Don’t try and change. Even though she is faced with a series of opinion polls showing her government trails the opposition, the very worst thing Julia Gillard could do would be to try and change into something she is not.

The comparisons she is suffering from when pundits evaluate how she and Queensland Premier Anna Bligh should just be shrugged off. The Prime Minister speaks and reacts how she does and it is too late in her life for some drama coach or other to try and make her appear a warmer and more sympathetic person. Better by far to stick being what she described herself as at the weekend: “I’m a substance not style person.”

In the end, the political fate of Ms Gillard and the administration she leads will be decided by what she does or does not achieve rather than by how she says things. For her the most relevant personal characteristic is her gritty toughness she referred to when she noted that she is known for a “feisty demeanour” in parliament.

To win an election a leader does not necessarily have to be liked. Just respected.

Another boring round of leadership speculation. Another Newspoll and another round of leadership speculation. The beat ups that started in Saturday’s papers (see my comment on The Stump) will just get worse and tonight’s Four Corners will push the madness along even further. For my part I am not taking the slightest notice of any of the pollsters.

All quiet on the retail front. The screams retailers have been making about unfair competition from GST free shopping from overseas was a fair warning that the retail sales figures out this morning from the Bureau of Statistics would show times are tough for shop keepers. And so it has proved.

In current prices, the trend estimate for Australian turnover fell 0.1% in December following a relatively unchanged November 2010 (0.0%) and October 2010 (0.0%). The seasonally adjusted estimate for Australian turnover rose 0.2% in December 2010 following a rise of 0.4% in November 2010 and a fall of 0.9% in October 2010.

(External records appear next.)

Relaxed point defects in HgIn2SnP4 (I-42m)

Each is one defect in a periodic cell, named by the atoms that it adds and removes. Nearby atoms may have rearranged, and its site needn't be the most stable one. Unless it was free, the lattice is the bulk crystal's, which may come from another functional.

One P vacancy (Hg6In12P23Sn6, charge -3), loosely relaxed in r2SCAN:
47
Lattice="2.9577 -8.8732 -5.8517 2.9577 8.8732 -5.8517 8.8732 -2.9577 5.8517" pbc="T T T"
In 6.19 2.379 -8.918
In 5.877 -2.944 -8.797
P 4.523 -4.513 -7.322
P 7.377 -1.442 -7.344
P 4.423 1.395 -7.275
Sn 5.776 -6.238 -5.756
Hg 2.96 -3.1 -5.849
Hg 8.872 -2.952 -5.838
Sn 5.882 -0.073 -5.841
Hg 2.964 2.979 -5.846
Hg 3.258 -8.321 -5.444
P 7.348 -4.504 -4.496
P 13.326 -4.41 -4.48
P 7.398 1.436 -4.456
P 4.435 -1.523 -4.375
P 10.414 -1.462 -4.399
P 4.476 4.501 -4.434
In 5.556 -8.448 -2.97
In 8.823 -5.913 -2.965
In 5.947 2.964 -3.002
In 5.925 -3.066 -2.947
In 11.837 -3.037 -2.926
In 2.965 -0.016 -2.918
In 8.869 -0.018 -2.95
P 4.463 1.525 -1.557
P 10.353 -10.328 -1.452
P 4.346 -4.505 -1.535
P 7.4 -1.539 -1.471
P 10.325 1.512 -1.485
P 7.426 4.443 -1.509
P 7.435 -7.423 -1.438
P 10.324 -4.482 -1.44
P 1.422 -1.358 -1.351
Hg 5.965 -5.836 -0.057
Sn 2.967 -2.908 -0.076
Sn 8.944 -8.838 0.012
Sn 8.883 -2.974 -0.012
Hg 5.834 -0.029 -0.033
Sn 8.872 2.986 -0.011
P 10.321 -1.497 1.448
P 7.384 1.495 1.405
P 7.422 -4.381 1.492
P 4.215 -1.327 1.497
P 10.488 -7.574 1.597
In 5.86 -2.813 2.898
In 8.852 0.045 2.925
In 8.976 -5.9 2.962

One P vacancy (Hg6In12P23Sn6, charge +1), relaxed in r2SCAN:
47
Lattice="2.9577 -8.8732 -5.8517 2.9577 8.8732 -5.8517 8.8732 -2.9577 5.8517" pbc="T T T"
In 5.946 -3.043 -8.707
In 5.711 3.153 -8.628
P 7.372 -1.381 -7.372
P 4.447 1.441 -7.316
P 4.535 -4.569 -7.202
Hg 3.06 -2.937 -5.958
Hg 8.848 -2.954 -5.904
Sn 11.803 0.001 -5.877
Sn 5.94 0.023 -5.841
Hg 8.859 2.943 -5.814
Sn 5.916 5.91 -5.837
Sn 5.754 -6.191 -5.551
P 7.346 -4.48 -4.469
P 10.359 -1.455 -4.431
P 4.48 -1.445 -4.409
P 7.365 1.476 -4.36
P 4.476 4.441 -4.391
P 13.283 -4.53 -4.322
In 5.992 -8.858 -2.958
In 8.893 -5.85 -2.976
In 5.972 -2.953 -2.974
In 11.812 -2.947 -2.959
In 3.025 0.042 -2.925
In 8.889 0.005 -2.932
In 5.893 2.955 -2.864
P 10.335 -10.298 -1.476
P 7.421 -7.351 -1.488
P 4.452 -4.401 -1.467
P 10.356 -4.407 -1.466
P 1.547 -1.501 -1.482
P 7.448 -1.507 -1.469
P 10.35 1.51 -1.472
P 7.438 4.426 -1.455
P 4.38 1.531 -1.385
Hg 11.56 5.631 -0.234
Hg 5.96 0.034 -0.091
Sn 8.904 -2.95 -0.011
Hg 11.812 0.022 0.017
Sn 8.866 2.933 0
P 10.346 -7.366 1.36
P 7.422 -4.395 1.433
P 4.445 -1.47 1.398
P 10.352 -1.501 1.462
P 7.427 1.487 1.465
In 8.878 -5.902 2.899
In 5.912 -2.947 2.908
In 8.936 0.037 2.938

One P vacancy (Hg6In12P23Sn6, charge -1), loosely relaxed in r2SCAN:
47
Lattice="2.9577 -8.8732 -5.8517 2.9577 8.8732 -5.8517 8.8732 -2.9577 5.8517" pbc="T T T"
In 8.464 0.414 -8.762
In 5.967 -2.956 -8.748
In 6.231 2.58 -8.696
P 4.524 -4.453 -7.317
P 7.391 -1.435 -7.286
P 4.444 1.441 -7.229
Hg 2.964 -3.053 -5.856
Sn 5.722 -6.212 -5.799
Hg 8.828 -3.015 -5.812
Sn 5.889 -0.061 -5.809
Sn 11.835 0.007 -5.816
Hg 2.952 3.003 -5.826
P 7.296 -4.554 -4.466
P 13.294 -4.449 -4.366
P 4.447 -1.515 -4.368
P 10.37 -1.485 -4.386
P 7.414 1.442 -4.435
P 4.496 4.496 -4.414
In 8.857 -5.88 -2.96
In 3.049 0.064 -2.952
In 5.981 2.97 -2.981
In 5.963 -3.014 -2.937
In 11.83 -2.946 -2.874
In 8.871 -0.005 -2.923
P 10.328 -10.236 -1.514
P 7.436 -7.409 -1.472
P 1.563 -1.476 -1.507
P 10.351 1.519 -1.477
P 4.487 1.564 -1.524
P 7.437 4.468 -1.487
P 4.425 -4.401 -1.44
P 10.338 -4.448 -1.429
P 7.414 -1.509 -1.441
Hg 11.575 5.695 -0.307
Hg 5.987 -5.871 -0.011
Sn 8.89 -2.955 0.004
Sn 2.992 -2.903 0.01
Hg 5.849 -0.002 -0.032
Sn 8.876 2.987 -0.033
P 7.411 1.528 1.405
P 10.501 -7.604 1.532
P 7.439 -4.377 1.507
P 10.337 -1.484 1.459
P 4.227 -1.278 1.523
In 8.974 -5.977 2.889
In 5.842 -2.823 2.881
In 8.93 0.109 2.89

One P vacancy (Hg6In12P23Sn6, charge -2, atomic moments summing to 0.6 μB), loosely relaxed in r2SCAN:
47
Lattice="2.9577 -8.8732 -5.8517 2.9577 8.8732 -5.8517 8.8732 -2.9577 5.8517" pbc="T T T"
In 6.048 2.459 -8.93
In 5.884 -2.956 -8.792
P 4.526 -4.512 -7.319
P 7.359 -1.455 -7.324
P 4.398 1.396 -7.25
Hg 2.977 -3.082 -5.874
Sn 5.814 -6.212 -5.78
Hg 8.888 -2.949 -5.831
Sn 5.88 -0.059 -5.83
Hg 2.953 2.992 -5.82
Hg 3.245 -8.354 -5.411
P 7.355 -4.497 -4.5
P 13.329 -4.413 -4.453
P 7.405 1.438 -4.452
P 4.43 -1.517 -4.378
P 10.404 -1.457 -4.393
P 4.485 4.492 -4.421
In 5.577 -8.607 -3.023
In 8.832 -5.906 -2.981
In 5.932 -3.05 -2.962
In 5.971 2.967 -2.997
In 11.829 -3.033 -2.918
In 2.982 -0.001 -2.918
In 8.867 -0.014 -2.94
P 4.342 -4.513 -1.578
P 4.489 1.529 -1.559
P 7.381 -7.422 -1.514
P 7.402 -1.541 -1.471
P 10.33 1.511 -1.474
P 7.435 4.442 -1.489
P 10.385 -10.298 -1.4
P 10.317 -4.483 -1.444
P 1.456 -1.343 -1.326
Hg 5.935 -5.847 -0.068
Sn 2.971 -2.942 -0.07
Sn 8.885 -8.823 -0.004
Sn 8.887 -2.972 -0.015
Hg 5.857 -0.018 -0.046
Sn 8.886 2.985 -0.006
P 7.399 1.498 1.411
P 10.425 -7.513 1.55
P 7.416 -4.392 1.471
P 10.321 -1.502 1.455
P 4.282 -1.388 1.482
In 5.911 -2.852 2.943
In 8.87 0.05 2.924
In 8.948 -5.87 2.986

One P vacancy (Hg6In12P23Sn6, charge -4, atomic moments summing to 0.6 μB), relaxed in r2SCAN:
47
Lattice="2.9577 -8.8732 -5.8517 2.9577 8.8732 -5.8517 8.8732 -2.9577 5.8517" pbc="T T T"
In 5.865 -2.93 -8.792
P 7.389 -1.426 -7.368
P 4.519 -4.494 -7.313
P 4.479 1.446 -7.336
Sn 5.897 -0.048 -5.878
Hg 2.999 2.95 -5.862
Hg 2.957 -3.086 -5.847
Hg 8.842 -2.942 -5.849
Sn 5.656 -6.228 -5.612
Hg 3.334 -8.425 -5.434
P 7.351 -4.5 -4.476
P 13.306 -4.405 -4.48
P 4.455 -1.496 -4.388
P 10.406 -1.45 -4.407
P 7.387 1.453 -4.446
P 4.472 4.499 -4.417
In 5.537 -8.491 -3.168
In 3.305 -6.367 -3.196
In 8.872 -0.003 -2.952
In 5.914 2.947 -2.957
In 8.804 -5.917 -2.938
In 5.933 -3.048 -2.941
In 11.843 -3.001 -2.923
In 2.983 -0.015 -2.896
P 7.379 -7.472 -1.494
P 4.356 -4.492 -1.533
P 7.41 -1.521 -1.465
P 10.321 1.511 -1.461
P 4.402 1.554 -1.48
P 7.425 4.426 -1.488
P 10.382 -10.35 -1.405
P 10.321 -4.457 -1.444
P 1.455 -1.411 -1.371
Hg 5.972 -5.859 -0.087
Sn 3.005 -2.934 -0.052
Sn 8.922 -8.817 -0.011
Sn 8.888 -2.962 -0.002
Hg 5.807 -0.037 -0.034
Sn 8.851 2.966 0.021
P 7.364 1.474 1.433
P 7.425 -4.398 1.473
P 10.327 -1.496 1.464
P 4.29 -1.417 1.518
P 10.423 -7.521 1.57
In 5.906 -2.857 2.925
In 8.954 -5.904 2.953
In 8.852 0.041 2.955

One Hg vacancy (Hg5In12P24Sn6, charge -2), relaxed in r2SCAN:
47
Lattice="2.9577 -8.8732 -5.8517 2.9577 8.8732 -5.8517 8.8732 -2.9577 5.8517" pbc="T T T"
In 5.851 -2.911 -8.85
P 4.474 -4.466 -7.328
P 7.367 -1.458 -7.341
P 4.46 1.454 -7.336
Hg 8.894 -2.944 -5.873
Sn 5.91 -0.007 -5.874
Sn 5.869 -5.954 -5.816
Hg 2.962 -2.996 -5.843
Hg 2.966 2.947 -5.838
P 4.331 -7.499 -4.582
P 13.415 -4.345 -4.56
P 7.379 -4.458 -4.418
P 4.451 -1.45 -4.387
P 10.399 -1.45 -4.403
P 7.37 1.453 -4.398
P 4.471 4.47 -4.397
In 5.848 -8.812 -3.013
In 3.017 -5.982 -3.019
In 11.898 -3.025 -3.002
In 8.871 -5.922 -2.931
In 5.918 -2.971 -2.93
In 2.896 -0.068 -2.855
In 8.892 -0.002 -2.928
In 5.914 2.963 -2.915
P 7.392 -7.421 -1.475
P 4.409 -4.442 -1.476
P 10.345 -4.412 -1.469
P 4.397 1.502 -1.456
P 10.333 1.511 -1.45
P 7.448 4.402 -1.457
P 7.418 -1.502 -1.448
P 10.44 -10.442 -1.29
P 1.391 -1.391 -1.286
Sn 8.905 -8.898 -0.067
Sn 2.929 -2.936 -0.063
Hg 5.942 -5.894 0.012
Sn 8.888 -2.964 0.009
Hg 5.885 -0.002 0.033
Sn 8.919 2.985 0.055
P 10.308 -7.426 1.466
P 7.43 -4.405 1.493
P 4.394 -1.529 1.471
P 10.328 -1.504 1.486
P 7.428 1.487 1.465
In 8.95 -5.866 2.999
In 5.971 -2.883 2.991
In 8.807 -0.058 3.004

One Sn vacancy (Hg6In12P24Sn5, charge -4), relaxed in r2SCAN:
47
Lattice="2.9577 -8.8732 -5.8517 2.9577 8.8732 -5.8517 8.8732 -2.9577 5.8517" pbc="T T T"
Hg 5.918 -0.012 -11.626
In 6.059 -2.894 -8.711
In 8.792 -0.118 -8.702
In 5.788 2.887 -8.698
P 4.476 -4.425 -7.302
P 7.176 -1.263 -7.17
P 4.644 1.259 -7.177
Hg 8.746 -2.841 -6.039
Hg 3.09 2.843 -6.044
Sn 5.912 -5.923 -5.852
Sn 5.919 5.865 -5.855
Sn 11.79 0.007 -5.845
Hg 3.091 -2.825 -5.655
Hg 8.736 2.821 -5.652
P 7.148 1.227 -4.558
P 4.677 -1.251 -4.527
P 4.464 -7.355 -4.355
P 7.358 -4.435 -4.402
P 10.33 -1.466 -4.415
P 4.455 4.42 -4.402
P 13.273 -4.467 -4.331
In 5.787 -2.903 -2.99
In 3.043 -0.111 -3.004
In 8.786 0.099 -3.031
In 6.024 2.867 -3.027
In 8.852 -5.888 -2.914
In 11.887 -2.812 -2.862
In 11.827 2.941 -2.914
In 8.87 5.899 -2.93
P 7.385 -7.418 -1.465
P 4.418 -4.46 -1.456
P 10.361 -4.401 -1.462
P 7.431 -1.521 -1.501
P 4.406 1.515 -1.488
P 7.404 4.402 -1.45
P 10.329 -10.324 -1.449
P 1.502 -1.501 -1.44
P 10.313 1.482 -1.448
Hg 5.934 0.002 -0.059
Sn 8.888 -2.947 -0.019
Sn 8.902 2.981 0
P 10.332 -7.404 1.431
P 7.423 -4.423 1.438
P 4.425 -1.501 1.436
P 10.364 -1.507 1.451
P 7.425 1.514 1.46
In 8.918 0.002 2.93

One Sn vacancy (Hg6In12P24Sn5, charge -3, atomic moments summing to 0.5 μB), relaxed in r2SCAN:
47
Lattice="2.9577 -8.8732 -5.8517 2.9577 8.8732 -5.8517 8.8732 -2.9577 5.8517" pbc="T T T"
Hg 5.922 -0.004 -11.65
In 6.007 -2.91 -8.734
In 8.814 -0.079 -8.729
In 5.866 2.905 -8.731
P 4.463 -4.421 -7.298
P 4.602 1.303 -7.256
P 7.186 -1.271 -7.229
Hg 8.749 -2.839 -5.952
Sn 5.926 -5.913 -5.877
Sn 11.801 0.005 -5.852
Hg 3.072 2.845 -5.923
Sn 5.919 5.871 -5.861
Hg 3.082 -2.838 -5.624
Hg 8.747 2.828 -5.644
P 7.163 1.234 -4.556
P 4.67 -1.24 -4.548
P 4.482 -7.355 -4.388
P 13.274 -4.474 -4.369
P 7.347 -4.428 -4.398
P 10.337 -1.451 -4.397
P 4.476 4.425 -4.381
In 5.785 -2.883 -2.996
In 3.049 -0.117 -3
In 8.783 0.099 -3.011
In 6.032 2.859 -3.011
In 8.851 -5.891 -2.918
In 11.862 -2.895 -2.887
In 11.831 2.944 -2.908
In 8.872 5.902 -2.93
P 10.332 -10.324 -1.455
P 7.388 -7.408 -1.456
P 7.426 -1.52 -1.499
P 4.411 1.509 -1.493
P 4.437 -4.448 -1.45
P 10.351 -4.424 -1.446
P 1.504 -1.5 -1.442
P 10.336 1.463 -1.44
P 7.389 4.422 -1.445
Hg 5.923 -0.005 -0.056
Sn 8.879 -2.951 -0.02
Sn 8.884 2.965 -0.004
P 10.329 -7.417 1.448
P 7.423 -4.426 1.444
P 4.422 -1.505 1.439
P 10.354 -1.523 1.465
P 7.414 1.508 1.457
In 8.912 0.01 2.93

One In vacancy (Hg6In11P24Sn6, charge -3), relaxed in r2SCAN:
47
Lattice="2.9577 -8.8732 -5.8517 2.9577 8.8732 -5.8517 8.8732 -2.9577 5.8517" pbc="T T T"
In 5.919 -2.974 -8.781
P 4.682 1.558 -7.503
P 4.465 -4.457 -7.268
P 7.373 -1.447 -7.316
Hg 3.108 2.82 -5.983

For the December quarter 2010 as a whole, the seasonally adjusted estimate fell in volume terms for Cafes, restaurants and takeaway food services (-4.7%), Other retailing (-1.1%), Clothing, footwear and personal accessory retailing (-0.6%), Food retailing (-0.1%) and Department stores (-0.3%). The seasonally adjusted estimate rose in volume terms for Household goods retailing (3.1%) in the December quarter 2010.


Reminding us of the “make up a misleading quote” man. Memories of Piers Akerman refreshed for me this morning with a wonderful post on the excellent Climate Progress blog.

It takes us back to the mischief caused by the Sydney Telegraph columnist when back in November 2006 he used what he purported to be a quote from Sir John Houghton in a piece criticising the Stern Review, which looked at the economic effects of global warming.

“This alarmist approach reeked of stupidity, snake oil, and misguided gospel preaching but was in line with a formula adopted by the first chairman of the IPCC, Sir John Houghton, who produced the IPCC’s first three reports in 1990, 1995 and 2001 and wrote in his book Global Warming, The Complete Briefing, in 1994: ‘Unless we announce disasters no one will listen’,” Mr Akerman said.

The words have since been used on many occasions by global warming deniers in an attempt to discredit the evidence of a warming world.

As was reported recently in The Independent the quotation now appears on some 130,000 web pages even though Sir John has actually never said or written any such thing. Those like Akerman who claim that it came from the first edition of Sir John’s book published by Lion Books in 1994 have been unable to give a page reference because it is not there. Nor is it in subsequent editions published by Cambridge University Press.

The closest that the denialist industry has come to producing its evidence is this quote from an interview with Sir John published in the London Sunday Telegraph back in 1995:

Houghton warns that God may induce man to mend his ways with a disaster.

“God tries to coax and woo, but he also uses disasters. Human sin may be involved, the effect will be the same.

“If we want a good environmental policy in the future, we’ll have to have a disaster. It’s like safety on public transport. The only way humans will act is if there’s been an accident.”